AWS Announces AI Chips & 13 New ML Features; Consolidating Its Cloud Dominance

Amazon Web Services has unveiled two chips and 13 machine learning capabilities and services at its AWS re:Invent conference in Las Vegas. The releases reflect Amazon’s determination to attract more developers to AWS by broadening its range of tools and services. The stock market reacted favourably, with Amazon shares rising six percent after the announcement.

Industry leader Amazon’s cloud business has seen heated competition from the Google Cloud Platform and Microsoft Azure for years. Google’s homegrown AI chip — the Tensor Processing Unit (TPU) — was introduced in 2016 and is already in its third generation. Although Microsoft Azure has yet to release its own custom chips, its rapid expansion and strong growth illustrate just how competitive the cloud business has become, and how important innovation is for players who want to stay in the race.

New chip

Catching up with other public cloud vendors in the AI chip market, AWS has finally launched its own machine learning inference chip, the AWS Inferentia. “Inference” is the process trained machine learning models use to find patterns in large amounts of data. The Inferentia chip is designed for inference but can also handle larger workloads, and is compatible with all popular frameworks including TensorFlow, Apache MXNet, and Pytorch.

Inferentia has hundreds of teraflops per chip and thousands of teraflops per Amazon EC2 Instance, and supports various data types including INT-8, mixed precision FP -16, and bfloat16. The chip achieves improved performance while lowering power consumption and costs for both training and inference.
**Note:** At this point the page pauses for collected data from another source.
Formula; Case; Functional; Remark; Result
amorphous Al2O3; reaction Al-O + HF → Al-F + H-O of one molecule with one Al-O bond, at one 1.88 Å bond picked for a low transition state, with the attacked Al bonded to 5 O, and the leaving O to 3 Al at angles of 94° and 131° to the bond; rev-vdW-DF2 on r2SCAN+rVV10 geometries; "barely checked against measurements; a learned potential made the glass; probably about 0.2 eV too low, to judge by coupled cluster on molecules; the search is unsure in glasses with a metal"; transition-state energy (relative to the free gas and the empty glass) -0.41 eV
clean (110) facet of Mo; "reaction [C6H5O]* + MoO2Cl2 → Cl* + [C6H5O]MoO2Cl* at a full inhibitor layer of phenol (bound by phenol → C6H5O* + ½ H2; 2.6 per nm²), A = 1.54 nm² per cell"; r2SCAN+rVV10; "not checked against measurements; the top may be a constrained point on the way into the layer"; transition-state energy (relative to the separated reactants) 0.19 eV
hydroxylated monoclinic ZrO2(-111), with 4.5 bridging OH per nm²; "reaction O-H* + Ru(EtCp)2 → O-Ru(EtCp)* + EtCpH (Ru(EtCp)2 = bis(ethylcyclopentadienyl)ruthenium) at a full inhibitor layer of butylphosphonic acid (bound by BuPO3H2 + OH* → PC4H10O3* + H2O; 4.5 per nm²), 1.33 nm² cell"; optB88-vdW//r2SCAN+rVV10; "not checked against measurements; from a constrained structure, not a true saddle; the reference layer relaxed to a lower form"; "transition-state energy (relative to the separated reactants) 8.87 eV; activation barrier (from the adsorbed state) 9.96 eV; shift of the transition-state energy by the inhibitor (inhibited less uninhibited surface, each at its best site) 8.34 eV"
bare Ru(0001); "reaction RuO4 → RuO3* + O* at a full inhibitor layer of pivalic acid (bound by tBuCOOH → C5H9O2* + ½ H2; 3.8 per nm²), less one molecule per cell,, 1.57 nm² cell"; rev-vdW-DF2//r2SCAN+rVV10; "not checked against measurements; an unconfirmed saddle; other bonds change too"; "transition-state energy (relative to the separated reactants) -4.54 eV; shift of the transition-state energy by the inhibitor (inhibited less uninhibited surface, each at its best site) 0.00 eV"
methylated amorphous SiO2 with 2.8 × 10¹⁴ Si-CH3/cm² and 1.4 × 10¹⁴ OH/cm² (SiOCH model); "reaction [C4H11O3Si]* + Ru(tmm)(CO)3 → [C4H11O3Si]Ru(tmm)(CO)2* + CO (Ru(tmm)(CO)3 = tricarbonyl(trimethylenemethane)ruthenium) at a full inhibitor layer of butyltrihydroxysilane (bound by Si(nBu)(OH)3 → SiC4H11O3* + H*; 2.8 per nm²), A = 1.45 nm² per cell"; HSE06-D3(BJ)//r2SCAN+rVV10; "not checked against measurements; an unconfirmed saddle; one patch of a glass that a learned potential made; the slab may have a lower form"; "transition-state energy (relative to the separated reactants) 1.35 eV; activation barrier (from the adsorbed state) 1.93 eV"
amorphous TiO2 with 4.1 OH per nm²; "reaction [C4H9O3P]H* + Ru(EtCp)2 → [C4H9O3P]Ru(EtCp)* + EtCpH (Ru(EtCp)2 = bis(ethylcyclopentadienyl)ruthenium) at a full inhibitor layer of butylphosphonic acid (bound by BuPO3H2 + OH* → PC4H10O3* + H2O; 3.4 per nm²), 1.46 nm² cell"; r2SCAN+rVV10; "not checked against measurements; one patch of a glass that a learned potential made"; "transition-state energy (relative to the separated reactants) 1.88 eV; activation barrier (from the adsorbed state) 2.77 eV; reaction energy (from the separated reactants to the adsorbed products) 0.41 eV; reaction energy (from the separated reactants to the separated products) 1.75 eV"
OH-terminated amorphous HfO2 (6.7 OH nm⁻²); "reaction [C4H9O3P]H* + Hf(OtBu)4 → [C4H9O3P]Hf(OtBu)3* + tBuOH (Hf(OtBu)4 = tetrakis(tert-butoxo)hafnium) at a full inhibitor layer of butylphosphonic acid (bound by BuPO3H2 + OH* → PC4H10O3* + H2O; 3.3 per nm²), less one molecule per cell,, A = 1.19 nm² per cell"; HSE06-D3(BJ)//r2SCAN+rVV10; "not checked against measurements; one patch of a glass that a learned potential made"; transition-state energy (relative to the separated reactants) -0.48 eV
NH2/NH-terminated amorphous Si3N4 (4.3 NH2/nm², 4.3 NH/nm²); "reaction N-H* + Hf(NMe2)4 → N-Hf(NMe2)3* + HNMe2 (Hf(NMe2)4 = tetrakis(dimethylamido)hafnium) at a full inhibitor layer of benzotriazole (bound by benzotriazole + NH2* → C6H4N3* + NH3; 3.4 per nm²), less one molecule per cell,, A = 1.16 nm² per cell"; r2SCAN+rVV10; "not checked against measurements; its edge-sharing tetrahedra may be unusually reactive; one patch of a glass that a learned potential made; the slab has a lower form"; "transition-state energy (relative to the separated reactants) 0.46 eV; activation barrier (from the adsorbed state) 1.51 eV; shift of the transition-state energy by the inhibitor (inhibited less uninhibited surface, each at its best site) 1.38 eV; reaction energy (from the separated reactants to the adsorbed products) 0.30 eV; reaction energy (from the separated reactants to the separated products) -0.07 eV"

DFT results

Q: What does DFT-PBEsol give for the band of the Si-O stretch of OH bonded to Si (2 modes per cell) at the reacting site before the step O-H* + Hf(NEtMe)4 → O-Hf(NEtMe)3* + HNEtMe on Si(100)-(2×1), with one OH and one H on each dimer, and every OH on the same side of the row (1.2 nm² cell)?
A: The intensity-weighted ⟨ν̃_harm⟩ is 797 cm-1.

Task: estimate the DFT (r2SCAN) result for the Σ13 (320)[001] symmetric tilt grain boundary in rock-salt TiN (remark: not checked against measurements).
Answer: separation work 2.26 J m⁻²

Task: estimate the B3LYP-D4/C-PCM result for the second transition state in the aqueous cleavage of the Si-H bond of Si(BH3⁻)(SiH3)(OH)-H (a cluster model of silicon with boron) by F⁻ (3 further explicit waters, etchant at 1 mol/L, associative path; at this point: Si-H breaks and 2 H transfers) (remark: continuum solvation is poor at so high a charge).
Answer: r(Si–H_leaving) 2.362 angstrom and magnitude of the imaginary wavenumber 271 cm-1

Task: estimate the PW6B95-D3(BJ)//ωB97X-D3(BJ) result for the reactant complex of the gas-phase protolysis WOCl4 + (CH3)2NNH2 → WO(CH3N(CH3)NH)Cl3 + HCl (singlet) (remark: not checked against measurements).
Answer: enthalpy change from the free reactants at 298 K -89.6 kJ/mol

Q: What does ωB97X-D3(BJ) give for gaseous MoCpCl(CO)⁺ (doublet, cation of: carbonylchloro(cyclopentadienyl)molybdenum) (remark: a ground state's spin is unsure)?
A: The shortest distance from the central molybdenum atom to a ligand carbon atom is 2.041 angstrom, the max. central atom-ligand distance d(Mo-C) is 2.366 angstrom, the Mo–Cl distance is 2.202 angstrom, the angle between the Mo–C and Mo–Cl bonds is 94 °, the C–Mo–Cp bond angle is 101 ° and the Cl–Mo–Cp bond angle is 164 °.

Q: What does ωB97M-V/C-PCM//B3LYP-D4 give for the aqueous oxidation of the Si-Ge bond of Si(GeH3)(OH)2-GeH3 (a cluster model of SiGe) by peracetic acid (3 further explicit waters, etchant at 1 mol/L, multistep oxidation) (remark: this method missed its lab check)?
A: The relative Gibbs energy of the pre-reactive complex (25 °C, separated reactants as zero) is 18.3 kJ/mol, the ΔG_TS1 vs. isolated reactants (Si–O bond making plus 2 H transfers, T = 25 °C) is 85.2 kJ/mol, the Gibbs free energy change for forming the intermediate adduct from the separated reactants at 25 °C is 77.0 kJ/mol, the ΔG(isolated reactants → TS2) at 25 °C (Ge-O forms while Si-Ge and O-O break in TS2) is 84.3 kJ/mol and the ΔG of the product complex vs. separated reactants (25 °C) is -450.6 kJ/mol.

Task: estimate the HSE06 (partly with r2SCAN force constants) + T-matrix and Boltzmann transport result for a Mo dopant on an Al site in zinc-blende AlP (F4̄3m, No. 216) (q = +1, 2S = 2, no scattering by free electrons or holes) (remark: the same calculation in r2SCAN missed its lab check on dopants that give free carriers; the defect's scattering is probably a little low; leaves out scattering by the defect's spin or reorientation).
Answer: lattice contribution to the thermal conductivity at 300 K with 1 × 10¹⁷ defects per cm³ 105 W/m-K, lattice thermal conductivity at 300 K for a defect concentration of 1 × 10¹⁸ cm⁻³ 102 W/m-K, κ_ph (T = 300 K, n_def = 1 × 10¹⁹ cm⁻³) 86.3 W/m-K, κ_ph (T = 300 K, N_def = 1 × 10²⁰ cm⁻³) 47.6 W/m-K and phononic thermal conductivity at 300 K with 1 × 10²¹ defects per cubic centimetre 16.7 W/m-K

Q: What does scalar-relativistic r2SCAN give for an isolated In⁰–Ta⁰ atom pair (lowest-energy electronic solution found)?
A: The highest occupied molecular orbital energy at a separation of 1.5 Å is -4.14 eV, the highest occupied molecular orbital energy at a separation of 1.6 Å is -4.08 eV, the highest occupied molecular orbital energy at a separation of 1.8 Å is -4.27 eV, the highest occupied molecular orbital energy at a separation of 2 Å is -3.75 eV, the highest occupied molecular orbital energy at a separation of 2.2 Å is -3.55 eV and the highest occupied molecular orbital energy at a separation of 2.4 Å is -3.46 eV.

Simulation summary

DFT (LDA) run on W2N3 [P63/mmc], F substituting for N (6-fold site), 16.7% F finished: density of states within about 0.4 eV of the Fermi energy = 0.493 states/eV per atom
DFT-PBEsol run on Zr3TiN [C2/m] finished: density of states within about 0.4 eV of the Fermi energy = 0.986 states/eV per atom
HSE06+D3(BJ) run on CuAu-ordered copper aluminum selenide finished: calculated width of the largest electronic gap close to EF = 2.145 eV, calculated HOMO-LUMO energy gap ΔEHL = 2.145 eV [experiment: CuAlSe2 (phase not stated): band gap = 2.72 eV (78 K, direct, A transition, absorption)]
AM05 run on Y2PdGa2 [C2/m], Zn substituting for Ga (4-fold site), 25% Zn finished: density of states within about 0.4 eV of the Fermi energy = 0.771 states/eV per atom
PET-MAD-S 1.6 (machine-learned potential) run on KNaHg2Br6 [R-3] (remark: without LO-TO splitting) finished: ω_max(Γ) = 171 1/cm
optB86b-vdW run on PdTeI [P4_2/mmc], sulfur-for-tellurium substitution, 1-in-8 replacement (remark: doubtful) finished: density of states within about 0.4 eV of the Fermi energy = 0.470 states/eV per atom
r2SCAN+D4+SOC run on BaTeI [Immm] (remark: doubtful: it includes the strain energy of another functional's geometry) finished: formation energy = -1.86 eV atom⁻¹
DFT-HSE06 run on CrB-type tungsten monoboride, phosphorus-for-boron substitution, with 25% phosphorus finished: density of states within about 0.4 eV of the Fermi energy = 0.327 states/eV per atom
GAM run on BaCu2Si [Pmmn], (1 0 0) surface plane, 4.2 Å slab finished: calculated band gap = 0.00 eV
DFT (LDA) run on Mn6CoPt [P4/mmm], iridium-for-cobalt substitution, 1-in-4 replacement (remark: doubtful) finished: density of states within about 0.4 eV of the Fermi energy = 1.499 states/eV per atom, spin polarization near EF = 4.62 %, net μ_spin per cell = 7.713 μ_B, maximum atom-resolved spin moment = 0.882 μ_B
MS1 run on GeSi4 [I4_1/amd], (0 0 1) surface plane, 20.5-Å-thick slab passivated with hydrogen finished: electron affinity (EA) = 3.80 eV
DFT-r2SCAN run on HfTiSi [P31m], vanadium-for-titanium substitution, 1-in-9 replacement finished: density of states within about 0.4 eV of the Fermi energy = 0.529 states/eV per atom
DFT-r2SCAN run on Sc6PtSe5 [C2/m], neutral missing selenium atom (site 3 of 3), 36-site supercell finished: average outward movement of the atoms coordinating the defect site = -0.004 Å, largest host-atom relaxation distance = 0.036 Å
DFT-HSE06 run on Hf6CN [P-31c] finished: density of states within about 0.4 eV of the Fermi energy = 0.519 states/eV per atom
DFT-HSE06 run on HgGa2S2Se2 [C2], neutral missing gallium atom (site 2 of 2), 35-site supercell (remark: doubtful) finished: calculated width of the largest electronic gap close to EF = 1.181 eV
DFT-PBEsol run on RbSiH3 [P21/m], neutral H vacancy (site 2 of 2), 30-atom cell finished: calculated HOMO-LUMO energy gap ΔEHL = 0.236 eV
DFT-r2SCAN run on CuAgGa4As2Te4 [C222] finished: bulk modulus B0 = 57 GPa
PET-OMAD-S (machine-learned potential) run on Lu5ScAl2N [I4mm] finished: volume = 21.2 Å³ per atom
DFT-r2SCAN run on Ti2Pd9Al [P4/mmm], lead-for-aluminum substitution, 1-in-4 replacement finished: cell length a = 3.902 Å, c = 11.72 Å, doped-site bond distance d_avg, averaged over the 12 nearest neighbours = 2.843 Å, lattice volume change on a per-atom basis = 1.353 %
DFT-HSE06 run on Hf5Co2Au [I4/mcm], copper-for-gold substitution, 1-in-4 replacement finished: density of states within about 0.4 eV of the Fermi energy = 0.628 states/eV per atom
r2SCAN+SOC run on Ti2TaRuAl4 [Pmm2], neutral missing aluminum atom (site 1 of 4), 32-site supercell finished: density of states within about 0.4 eV of the Fermi energy = 0.646 states/eV per atom
DFT-HSE06 run on Zr2N2O [I4/mmm] finished: calculated direct gap Eg,dir = 3.063 eV
PBEsol+DMFT run on TaCrGe, (10-10) film, about 12 Å thick (on the ordered crystal's own axes), with Zr for the outermost Ta finished: maximum dynamically screened moment of a d shell in the paramagnetic state = 2.225 μ_B, highest instantaneous on-site magnetic moment of the d electrons = 2.882 μ_B
DFT-r2SCAN run on SrAuP [P-6m2] finished: density of states within about 0.2 eV of the Fermi energy = 0.137 states/eV per atom
HISS run on ZrPdSb [Pnma] finished: density of states within about 0.4 eV of the Fermi energy = 0.337 states/eV per atom
DFT-PBEsol run on Sc6GaZn [Amm2] finished: density of states within about 0.4 eV of the Fermi energy = 1.356 states/eV per atom
HSE12 run on TiCrIrZn [F-43m] finished: calculated band gap = 0.00 eV
DFT-PBEsol run on MnAl4 [I4/m], (1 1 0) surface plane, 13.2 Å slab finished: surface energy σ = 1.54 J/m2
DFT-PBEsol run on Zr3GeO8 [I-42m], Li substituting for Ge, 1 in 4 finished: net μ_spin per cell = 2.999 μ_B, maximum atom-resolved spin moment = 0.276 μ_B
HISS run on YCo2Zn [R3m], (11-20) surface plane, 6.0 Å slab finished: magnetization M = 0.83 μB per atom
PBEsol+DMFT run on TiMnSb [P4/nmm] finished: calculated band gap = 0.00 eV
DFT-r2SCAN run on Zr2TiAl3 [P63/mmc], (10-10) surface, 4.7 Å film finished: surface energy σ = 1.71 J/m2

Amazon also introduced Elastic Inference, which allow developers to design their own inference processor capacities and cloud deployments based on workload. Inference typically accounts for about 90 percent of training costs. Because inference performance now can be customized via the Elastic Inference feature, users need only pay for what they need. AWS says this can reduce the cost of machine learning predictions by up to 75 percent.

Inferentia is not the only new AWS chip. In a surprising move, the company also revealed its homegrown ARM-based CPU, “Graviton”, which will begin powering AWS instances (EC2 A1) this week.

Graviton is akin to an Arm-based AMD chip. The CPU core is based on an Arm’s 2015 Cortex-A72 design, clocked at 2.3GHz clock, 64-bit Armv8-A, non-NUMA processor with floating point math, and supporting SIMD, AES, SHA-1, SHA-256, GCM and hardware acceleration of the CRC-32 algorithm, according to The Register report. AWS VP Peter DeSantis says Graviton can reduce workload cost on an AWS virtual machine by another 45 percent.

Faster AI implementation

Last year AWS introduced Sagemaker, an end-to-end service that can accelerate the implementation of machine learning models at scale. Sagemaker features three capabilities to free data scientists and developers from heavy labor: Zero-setup hosted Jupyter notebook IDEs for data preparation; a distributed model building, training, and validation service; and a model hosting service with HTTPs endpoints for invoking AI models to get realtime inferences.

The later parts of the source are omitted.